I know that this particular blog is a real departure from the norm; however, to those of you who live in New England or New York State, who may be planning to explore this wonderful area in the future, or who simply enjoy reading about places and people, may I highly recommend the following two websites?
They are much fun and most informative to read, have a huge following, and are a source of reference for magazines, radio programs dealing with food, events, trips and people. There are also newspaper and T.V. reviews.
Good, lively, helpful, fun, much free reading.
I promise to return to myself next time around - just thought that some of you might enjoy these particular sources of information!


Saturday, March 6, 2010

Mario - a Violinist With Dangling Cigarette

At the beginning of my professional life in music, I met a gentleman who is indeed well remembered, as he was indeed a memorable part of that period in my career.
Picture the following description as best you can:
About five feet six, and almost as wide; muscular, not chubby.
A toupee, which must have cost him $1.89; absolutely devoid of any quality, perched atop a face with a wonderfully sculpted mustache ; a nose shaped exactly like Tony Bennett's; piercing black eyes with a hint of fatherly love which he tried to hide most of the time; a cigarette which dangled at a downward angle from his lower lip, which I had thought was physically impossible, as it never dropped to the floor - that cigarette was there almost every time I was with him, no matter where that might have been.
A perfect example of that wonderful performance ability - he could play anything that was ever written for the instrument, including the music of Ysaye.

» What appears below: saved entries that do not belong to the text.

DFT results

compound & symmetry & system & theory & remark & result \\
\hline
gaseous MoO2F & - & name: fluorodioxomolybdenum & ωB97M-V//ωB97X-D3(BJ) & - & positive-ion energy change on relaxing from the neutral's geometry -0.32 eV; negative-ion energy change on relaxing from the neutral's geometry -0.20 eV \\
monoclinic (P21/c) HfO2 with La on 3.12% of the cation sites, Sc on 3.12% of the cation sites and compensating vacancies on 1.56% of the O sites & - & stress-free, one quasi-random Hf30LaScO63 cell & PBEsol & not checked against measurements & total energy relative to the ferroelectric orthorhombic phase (Pca21) -45.3 meV per formula unit \\
t-HfO$_2$:Ba (P42/nmc) with 3.12% Ba on the cation sublattice and 1.56% charge-compensating V_O on the O sublattice & - & clamped to the polar phase's (001) plane at -2% biaxial strain, in its own lowest orientation, one quasi-random Hf31BaO63 cell & HSE06 on r2SCAN+rVV10 geometries & not checked against measurements; the tetragonal cell is distorted, and is tetragonal only on average & shift of the highest occupied level from its position in the polar Pca2_1 film, using anion alignment 0.01 eV; ΔE$_C$ relative to the polar Pca21 film (aligned at the anions) 0.16 eV \\
polar o-phase (Pca21) HfO$_2$ (011) film with 8 layers of metal ions and vacuum on both sides & - & polar axis c, 1×2 cell, with 1 × (F⁻ added on the positive face and O replaced by F on the negative face) per 74 Å² cell & PBEsol on r2SCAN+rVV10 geometries & not checked against measurements; includes the effect of the field from its faces' net charge; rough, as the bare film leaves this phase & surface charge-pair formation energy E$_f$ with respect to the clean film (per pair, HF in, H$_2$O out, favorable if negative) -0.756 eV \\
bare Ru(0001) surface & - & surface Ru atom (bonded to 9 Ru, and to C and Ru of the adsorbate; 0.1 Å above the adsorbate-free surface's top heavy atom; one of 2 alike) beside intact adsorbed RuCp2, coverage 0.99 per nm² & r2SCAN ΔSCF on r2SCAN+rVV10 geometries & its lab check passed, but had no case like this; partly dissociated, with a bond stretched by over 18%; at best metastable, as a reacted form is lower & Ru 3d5/2 core-electron binding energy (CEBE) from E$_F$ on a scale anchored to one measured line 279.77 eV; ΔBE(Ru 3d5/2) vs. the substrate peak -0.23 eV; initial-state contribution to the substrate-referenced ruthenium 3d5/2 binding-energy shift -0.23 eV; Ru 3d5/2 final-state shift vs. the substrate line 0.00 eV \\
N at the Σ11(113)[1$\bar{1}$0] STGB in bcc Mo & - & interstitial, 1.01 solute atoms per nm² & PBEsol + Landauer transport & the same calculation in r2SCAN missed its lab check on pure metals' clean boundaries; may not be converged & change in specific resistance relative to the clean grain boundary -0.026 fΩ m²; areal resistance 0.791 fΩ m²; electron reflection coefficient R (mean) 49.9 %; Landauer conductance per unit area 0.6312 ×10¹⁵ S/m² \\
pristine (001) facet of C54-type TiSi$_2$ & - & surface Ti atom (bonded to 8 Si, and to F of the adsorbate; 0.1 Å above the adsorbate-free surface's top heavy atom; one of 3 alike) beside reacted SF6 (split into F3S (on Si) and 3 × F (on Ti)), coverage 0.64 per nm² & r2SCAN ΔSCF on r2SCAN+rVV10 geometries & its lab check passed, but had no case like this; the thin slab distorts; the surface is metastable, as it has a lower form; other products may be lower & ΔBE(Ti 2p3/2) vs. the substrate peak 1.11 eV; initial-state contribution to the substrate-referenced titanium 2p3/2 binding-energy shift 1.30 eV; Ti 2p3/2 final-state shift vs. the substrate line -0.19 eV \\
N$_2$ as a molecular interstitial in an amorphous oxide with cation composition In:Ga = 1:1 & - & at a site beside a void where it rests at charge 0 as an N2 molecule, with N bonded to no metal, and N bonded to no metal, Fermi level at the conduction band minimum, against N2 gas & HISS & a learned potential made the glass; not checked against measurements; without dispersion; one site in one model & energy of formation for charge state 0 1.01 eV \\
excess Li atom in non-crystalline AlN & - & charge +1, mean over cells & r²SCAN & a learned potential made the glass & Bader charge on the lithium (Li) atom before migration 0.87 e; N↑ − N↓ in the initial state of migration 0 μ_B; nearest-neighbour distance of Li in the initial state of migration 1.90 Å; strain energy of the glass in the initial state of migration 0.66 eV \\
magnesium aluminium oxide spinel & - & Be$_\text{Al}$ defect & HSE06 & a lower state may be missing; a further charge may be stable; not checked against measurements & maximum stable charge state, q$_{max}$ 1 e; lowest thermodynamically stable charge state -1 e \\
orthorhombic Li$_2$Ga & Cmcm, No. 63 & r2SCAN structure, axes c < a < b & r2SCAN + spin-orbit coupling + Boltzmann transport with a constant mean free path & not checked against measurements & transverse Lorentz-force magnetoresistance Δρ/ρ (mean over three axes, B × MFP = 100 T nm) 1.3 %; transverse Lorentz-force magnetoresistance Δρ/ρ (mean over three axes, B × MFP = 1000 T nm) 25 %; orbital contribution to the longitudinal magnetoresistance at Bλ = 100 T nm, averaged over x, y and z 0.18 %; orbital contribution to the longitudinal magnetoresistance at Bλ = 1000 T nm, averaged over x, y and z 6.4 % \\
reaction Ti(CH3CH(CH3)O)* → Ti(CH3C(CH3)O)* + H* on Al-terminated γ-TiAl(110) & - & - & rev-vdW-DF2 & this method missed its lab check; the barrier may be too low, as DFT didn't follow the whole path & activation barrier relative to the adsorbed reactant 0.77 eV \\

His sight-reading ability was beyond description; the best sight reader I have ever personally encountered. He knew countless pieces from memory; from concerti to solo masterpieces, both transcriptions and originals.

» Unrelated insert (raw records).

First-principles data

- zircon-type BTaO4, (110) face, 8.8 Å slab: GGA-PBE (remark: doubtful: it includes the strain energy of another functional's geometry) γ_surf 1.4 J m-2
- HfSSe, neutral S-on-Se antisite in a sheet, under +2.4% of biaxial strain in its plane, 36-atom cell: GGA-PBEsol calculated largest gap near EF 1.045 eV, calculated electronic gap between occupied and empty levels 1.045 eV
- A15 Zr3Sn (space group Pm-3n), neutral Zr-on-Sn antisite, 32-atom cell: GGA-PBEsol DOS near EF (about ±0.4 eV) 1.190 states/eV per atom
- NiAg (space group R-3m), In substituting for Ag, 1 in 16: SevenNet-l3i5 (machine-learned potential) ΔE_sub -0.7 eV
- wurtzite BP, (10-10) face, 8.3 Å slab: PET-OMAD-S (machine-learned potential) γ_surf 1.7 J m-2
- cubic PbF2, (111) face, 13.6 Å slab: WC (remark: doubtful: it includes the strain energy of another functional's geometry) γ_surf 0.2 J m-2
- PbSnSe2 (space group R-3m), (11-20) face, 6.4 Å slab: GGA-PBE workfunction 4.1 eV
- SnS (space group Pnma), (010) face, 4.0 Å slab: PET-MAD-S 1.6 (machine-learned potential) γ_surf 0.3 J m-2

But - the one ingredient he lacked, which prevents us from knowing his name in world terms; that is, musical genius. There are, and have been thousands in that category throughout musical history whom we never hear about; namely, those who are veritably incapable of playing a false note, but equally incapable of inducing the atmosphere from moving around us when we hear such an individual.
Mario was a wonder in everything but that most elemental aspect of performance.
He was well known in the area where he made his living as a teacher and performer of secondary orchestras, though I do remember his playing with the Boston 'Pops' from time to time.
One day I produced a sonata I had written specifically for an occasion which would feature Mario and myself as performers. It was a big work, with four movements and a daunting 'vivo' as final movement of the four.
When he first picked it up (he had not seen it before), he flipped the pages, mumbling and nodding from time to time. When he came to the 'vivo', he uttered "looks great," and proceeded to play the violin part AT SPEED, without a blemish. It was utterly overwhelming - I had never contemplated that kind of exhibition as a possibility. Later, as I got to know him, I asked him about his sight-reading abilities, his answer being that when he was a young student in Italy, his teacher constituted sight -reading as a major part of his regime. It was the only time Mario produced a slight whisper of modesty, as one has to be born with that kind of ability to devour a piece not seen beforehand; that is, in the way Mario was able to do so.
At another time, I was working on a piece by Kabalevsky, when Mario sauntered into the room, remarked that he really liked the music I was doing, and asked if he could sit down and take a look at it. I looked up at him, rather surprised at his request, and asked him if he played the piano. He replied something like " a little", and proceeded to play the Kabalevsky pretty much at speed! I was absolutely astounded, and MUST have asked myself "why am I even trying??"
There are so many different guises in the form of Talent, are there not?
We were friends for some years, performing and spending many hours together. I cannot recall how and why our time together came to an end.
But every one of us has an occasional fork in that road.